Wednesday, April 4, 2012
One Thing
Sometimes I just feel unsettled. Today, for instance, I feel unsettled even though I'm very happy. It's worst of course when there's something directly affecting me and causing me to be unsettled, but I'm quite affected by those close to me, so if they hurt, I hurt. There's tightness in my chest when my people are sad. My best friend, who I haven't seen in several months (which kills me) and who I haven't talked to much over the last week, just got her heart broken, and I can't be there to hold her as adeptly as she held me when I was hurting. I was always jealous that she was there so fast for her broken friends who needed her desperately; I am the strong one, but sometimes I need someone to help me too. I promised myself that I would be there for her when this day came, because I love her and because, as a best friend, you just have to know when to show up. I knew it would come, and I actually have flinched when thinking about it, because I knew it would rip her apart the way almost nothing else could. I believe that it was the right thing because she believes it was the right thing, but it kills me that I can't be there.

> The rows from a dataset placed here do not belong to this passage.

Computed values

crystal, system, theory, remark, result
a Si vacancy near the interface of SiO2 on Si(110), "2.9 Å into the Si from interface 1, at a site bonded to 4 Si", hybrid DFT (HSE06), one site in one model; a nearby site is lower; a lower state of another sort isn't counted; this method missed its lab check, "ε(-1/-2) − E_VBM, Si 1.04 eV; distance of the (-1/-2) trap level below EC of Si 0.09 eV; Et − Ev (-1/-2), a-SiO2 4.58 eV; trap level (-1/-2) below EC of a-SiO2 2.89 eV"
O vacancy near the interface of HfO2 on SiO2 on Si(001), "0.5 Å into the amorphous SiO2 from interface 2, the first interface of SiO2 with HfO2, at a site bonded to 2 Hf + 1 Si", hybrid DFT (HSE06), one site in one model; the defect moves or rebonds away from this site; this method missed its lab check, "ε(+2/0) − E_VBM, Si 0.91 eV; distance of the (+2/0) trap level below EC of Si 0.21 eV; Et − Ev (+2/0), a-SiO2 4.45 eV; trap level (+2/0) below EC of a-SiO2 3.02 eV; Et − Ev (+2/0), a-HfO2 4.11 eV; trap level (+2/0) below EC of a-HfO2 1.44 eV"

Simulation summary

BiSbTe3 (R3m), sheet, 2 layers / PBE+D3 (remark: doubtful) / E_vac − E_VBM 4.9 eV
Ge₄P₂BrCl, nanosheet / DFT-PBE (remark: doubtful) / E_vac − E_VBM 5.3 eV
Nb₂W₂S₅Se₃ (No. 156), Se-site I (I_Se) (site 2 of 3), 1 out of 9 / DFT-r2SCAN (remark: doubtful) / D(E) averaged from about 0.4 eV below to about 0.4 eV above E_F 0.325 states/eV per atom
ordered WSe₁.₅S₀.₅ (No. 8), nanosheet, 2L / DFT-HSE06 (remark: doubtful) / electron affinity 3.9 eV
cobalt nickel silicide Co₂Ni₃Si₁₀ (No. 12), neutral vacancy on the Co sublattice (V_Co), 45-atom simulation cell, with respect to the elemental phases / PET-OMat-S (machine-learned potential) / energy of formation 2.8 eV
MnCuZn₂ intermetallic (No. 123) / SevenNet-l3i5 (machine-learned potential) / elastic modulus C44 43.50 GPa / ν_VRH 0.362 / longitudinal wave velocity of the polycrystalline aggregate 4.372 km s⁻¹ / shear sound speed (polycrystalline) 2.034 km s⁻¹ / elastic-constant Debye temperature T_D 288.4 K
cadmium mercury sulfide Cd₅HgS₆ (No. 156), neutral vacancy on the Cd sublattice (V_Cd) (site 4 of 5), calculated in a cell of 36 atoms / DFT-PBEsol (remark: doubtful) / cell spin magnetic moment 0.416 μ_B / highest spin magnetic moment among all atomic sites 0.048 μ_B
zinc-blende AlAs (F-43m) / DFT-r2SCAN / max. Γ phonon freq. (computed cell) 393.7 cm^-1
ordered Hf₀.₇₅Zr₀.₂₅O₂ (No. 38), Hf-site La (La_Hf) (site 2 of 2), 1 out of 6 / DFT-PBEsol / lattice parameter a 3.661 angstrom / lattice parameter b 7.256 angstrom / c lattice constant 10.50 angstrom / ⟨d_NN⟩ (dopant site, 4-fold coordination) 2.398 angstrom / volume change per atom 6.856 %
lanthanum yttrium oxide LaYO₃ (No. 10), neutral vacancy on the La sublattice (V_La), calculated in a cell of 30 atoms / DFT-r2SCAN / cell spin magnetic moment 1 μ_B / highest spin magnetic moment among all atomic sites 0.392 μ_B
InGa3O6 (R3), neutral Ga vacancy (site 2 of 3), 40-atom cell / DFT-PBEsol / cell spin magnetic moment 3 μ_B / highest spin magnetic moment among all atomic sites 0.321 μ_B
Bi-I, substitutional Sb impurity (Sb_Bi), Sb doping level: 12.5% / DFT-r2SCAN / lattice parameter a 4.507 angstrom / ⟨d_NN⟩ (dopant site, 6-fold coordination) 3.342 angstrom / volume change per atom -1.100 %
hafnium zirconium titanium oxide HfZr₂TiO₈ (No. 21), O-site N (N_O) (next to 1 Hf and 2 Zr), N doping level: 4.17% / DFT-PBEsol / cell spin magnetic moment 1 μ_B / highest spin magnetic moment among all atomic sites 0.472 μ_B
potassium rubidium palladium telluride KRb₃Pd₆Te₈ (No. 5) / DFT-PBE / mean atomic volume 33 Å³/atom
rosiaite (PbSb₂O₆), (112̄0) surface plane, film 10.8 angstroms in thickness / DFT-PBEsol / E_vac − E_VBM 7.3 eV
L10 FePd / BLYP / D(E) averaged from about 0.2 eV below to about 0.2 eV above E_F 0.641 states/eV per atom / Fermi velocity averaged over the Fermi surface 4.648 10⁵ m/s / spin polarization P close to the Fermi level -61.91 % / highest spin magnetic moment among all atomic sites 2.907 μ_B [experiment: ordered moment = 3.01 μB (for Fe, extrapolated from room temperature to 0 K, by neutron diffraction)]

Computed values

We ran PBEsol+DMFT on a v_O^× center (next to 2 Ta) in Ba3FeTa2O9 (P-3m1) (supercell size: 30 atoms) and found that its maximum PM-phase persistent d-shell moment is 3.850 Bohr magnetons and its maximum equal-time d-shell moment is 3.875 Bohr magnetons. When MgMnSe2 (P-4m2) is calculated with PBEsol+DMFT, the maximum PM-phase persistent d-shell moment is 4.805 Bohr magnetons and the maximum equal-time d-shell moment is 4.825 Bohr magnetons.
Within binary-encounter-Bethe (BEB) theory on Hartree-Fock orbitals with an ωB97M-V threshold, gaseous c-C4H8 (name: cyclobutane) is found to have a peak total electron-impact ionization cross section of 10.5 Å².
Al on Si's site next to interstitial O in diamond cubic Si [Fd-3m] (charge +1, C2v symmetry, local vibrational mode: the 2nd highest of 3, an asymmetric Si-Al-Si stretch) was studied in r2SCAN, where its harmonic wavenumber equals 547 cm-1 and its harmonic wavenumber (64-site cell, one k-point) equals 549 cm-1.
the reaction Ta(N(CH3)2)3(NH2)* + H* → Ta(N(CH3)2)2(NH2)* + HN(CH3)2* on N-terminated ε-TaN(10-11) was studied in rev-vdW-DF2 (remark: this method missed its lab check), where its activation barrier from the separately adsorbed reactants equals 2.10 eV.
Within r2SCAN, a Ga atom (bonded to 4 O; 3.99 Å from the defect) at an O vacancy holding one H (charge +1; as H on metal; the missing O was bonded to 1 In, 1 Ga and 1 Zn; nearest metals Ga at 1.8 Å, Zn at 2.1 Å, In at 2.4 Å, Zn at 3.0 Å and Ga at 3.5 Å) in amorphous-phase InGaZnO4 (remark: such values missed their lab check; a learned potential made the glass; includes a lasting rearrangement of the glass; the sign means little, as η is near 1) is found to have a quadrupole coupling C_Q of ⁷¹Ga of -6.0 MHz and a field-gradient asymmetry η of 0.91.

Crystal  Symmetry  Method  Result
Y$_2$Rh$_5$GaB$_2$  P4/mbm  DFT (r2SCAN)  absorption of a small sphere in water (400 to 700 nm) 14 μm²/μm³; absorption of a small sphere in water (700 to 1350 nm) 5.8 μm²/μm³
ScPt$_2$  Pnma  DFT (r2SCAN)  field gradient Vzz (Sc) 1.63 ×10²¹ V/m²; field gradient's asymmetry (Sc) 0.91; quadrupole coupling size (Sc) 8.70 MHz; highest NQR line (Sc) 1.70 MHz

When a copper-on-carbon substitution (CuC) in 4H-SiC (4H phase, Cu displaced from the quasi-cubic C site on relaxation, +3 charge state, 1×10²⁰ defects per cm³, without phonon-electron scattering) is calculated with PBEsol (partly with r²SCAN force constants) + T-matrix and Boltzmann transport (remark: the same calculation in r2SCAN missed its lab check on dopants that give free carriers; the defect's scattering is probably a little low; may not be converged in the phonon mesh; from a small supercell, whose images affect the defect strongly), the lattice thermal conductivity at 300 K (perpendicular to c) is 138 W/(m K) and the lattice thermal conductivity at 300 K (along c) is 126 W/(m K).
{"formula": "CsAgS3", "sg": "C2/c", "case": "(010) surface", "xc": "the study of adsorption in HSE06+D4 (starting from r2SCAN+rVV10's structures)", "HSE06-D4 adsorption energy of CO [eV]": -0.21}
Simulation summary

- RbLi3S2 (space group C2/m): r2SCAN meta-GGA hole mass (harmonic mean over directions) 1.605 m_e
- r-BN (space group R3m), +1.5% shear strain between [1-100] and [11-20]: SCAN (remark: doubtful) hole mass (harmonic mean over directions) 0.924 m_e
- Cd2Pb3S3Se2 (space group Imm2), on the lattice of Cd2Hg3S3Se2: DFT (PBEsol) hole mass (harmonic mean over directions) 1.241 m_e
- LiZrRhPb intermetallic (space group F-43m): LDA (VWN) (remark: doubtful) hole mass (harmonic mean over directions) 0.910 m_e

I don't know what to say, I don't know how to act, but I think my presence is actually comforting sometimes, so maybe that will be enough.
I love you so much, darling. it hurts like a motherfucker but it'll be okay eventually. I hope you'll let me sit with you and hold your hand.
I love you so much, darling. it hurts like a motherfucker but it'll be okay eventually. I hope you'll let me sit with you and hold your hand.